Document segment Start Marker
Why is ##2 \pi /T## multiplied by R for v?

[Superposed_Cat]

Hey all, $$v = 2 \pi f =2 \pi \frac{1}{T} =\frac{2 \pi }{T} $$ but why is it multiplied by $$R$$? Any help appreciated.

I see now why R is multiplied in now, but why inst L multiplied in in the analogous pendulum equation?

 

[vanhees71]

A particle moving with constant angular velocity $\omega$ on a circle is decribed by the position vector
$$\vec{x}=\begin{pmatrix}
r \cos(\omega t) \\ r \sin (\omega t) \\ 0
\end{pmatrix}.$$
The time derivative gives the velocity
$$\dot{\vec{x}}=\vec{v}=\begin{pmatrix}
-r \omega \sin(\omega t) \\ r \omega \cos(\omega t)
\end{pmatrix}.$$
The magnitude thus is
$$|\vec{v}|=r \omega.$$

 

[QuantumQuest]

The first relation you write is angular frequency not velocity: $\omega = \frac{2\pi}{T}$. Then $\upsilon = \frac{2\pi}{T} R = \omega R$

 

[vanhees71]

Ok, to be very precise, the angular velocity in my example is $\vec{\omega}=\omega \vec{e}_z$.

 

[Superposed_Cat]

Thanks all, :)
Document segment End Marker
◆ What is being asked
According to QuantumQuest in the forum thread on multiplying by R for v, what is the first relation, if it is not velocity?
Recorded data Start Marker
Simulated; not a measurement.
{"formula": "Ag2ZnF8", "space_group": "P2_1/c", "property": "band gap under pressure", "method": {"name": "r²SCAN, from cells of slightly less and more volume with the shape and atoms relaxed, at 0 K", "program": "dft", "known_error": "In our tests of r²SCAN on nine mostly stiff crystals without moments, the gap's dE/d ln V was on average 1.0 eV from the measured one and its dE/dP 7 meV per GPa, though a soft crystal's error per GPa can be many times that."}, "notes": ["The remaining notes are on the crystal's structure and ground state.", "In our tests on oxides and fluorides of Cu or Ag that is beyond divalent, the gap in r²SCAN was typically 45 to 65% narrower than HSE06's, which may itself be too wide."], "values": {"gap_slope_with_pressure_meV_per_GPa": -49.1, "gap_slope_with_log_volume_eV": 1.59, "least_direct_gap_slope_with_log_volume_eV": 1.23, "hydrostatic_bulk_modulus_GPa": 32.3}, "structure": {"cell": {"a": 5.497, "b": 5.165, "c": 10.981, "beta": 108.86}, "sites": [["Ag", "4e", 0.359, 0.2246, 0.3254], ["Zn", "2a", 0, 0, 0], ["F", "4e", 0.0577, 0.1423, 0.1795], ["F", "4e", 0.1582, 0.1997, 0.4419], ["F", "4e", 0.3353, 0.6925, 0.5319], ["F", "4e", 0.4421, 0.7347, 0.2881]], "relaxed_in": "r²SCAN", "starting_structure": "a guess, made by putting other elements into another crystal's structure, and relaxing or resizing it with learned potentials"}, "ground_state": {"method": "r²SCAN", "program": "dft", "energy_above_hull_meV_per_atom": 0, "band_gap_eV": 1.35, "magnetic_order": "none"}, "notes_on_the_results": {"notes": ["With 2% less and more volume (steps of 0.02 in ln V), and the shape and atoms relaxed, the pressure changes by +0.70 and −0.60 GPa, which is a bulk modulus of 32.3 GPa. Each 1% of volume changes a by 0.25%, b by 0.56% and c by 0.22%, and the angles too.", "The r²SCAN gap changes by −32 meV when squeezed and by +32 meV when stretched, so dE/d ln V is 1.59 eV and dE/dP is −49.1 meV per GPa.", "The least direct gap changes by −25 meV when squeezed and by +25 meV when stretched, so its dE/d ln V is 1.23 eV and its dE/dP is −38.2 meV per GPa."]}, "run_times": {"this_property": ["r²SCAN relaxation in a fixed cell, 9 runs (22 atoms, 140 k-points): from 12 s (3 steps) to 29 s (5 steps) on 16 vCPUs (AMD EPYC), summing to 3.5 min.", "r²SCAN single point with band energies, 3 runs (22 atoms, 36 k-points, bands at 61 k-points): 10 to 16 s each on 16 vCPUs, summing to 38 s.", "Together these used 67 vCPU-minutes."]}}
Recorded data End Marker
◆ Written response
Angular frequency.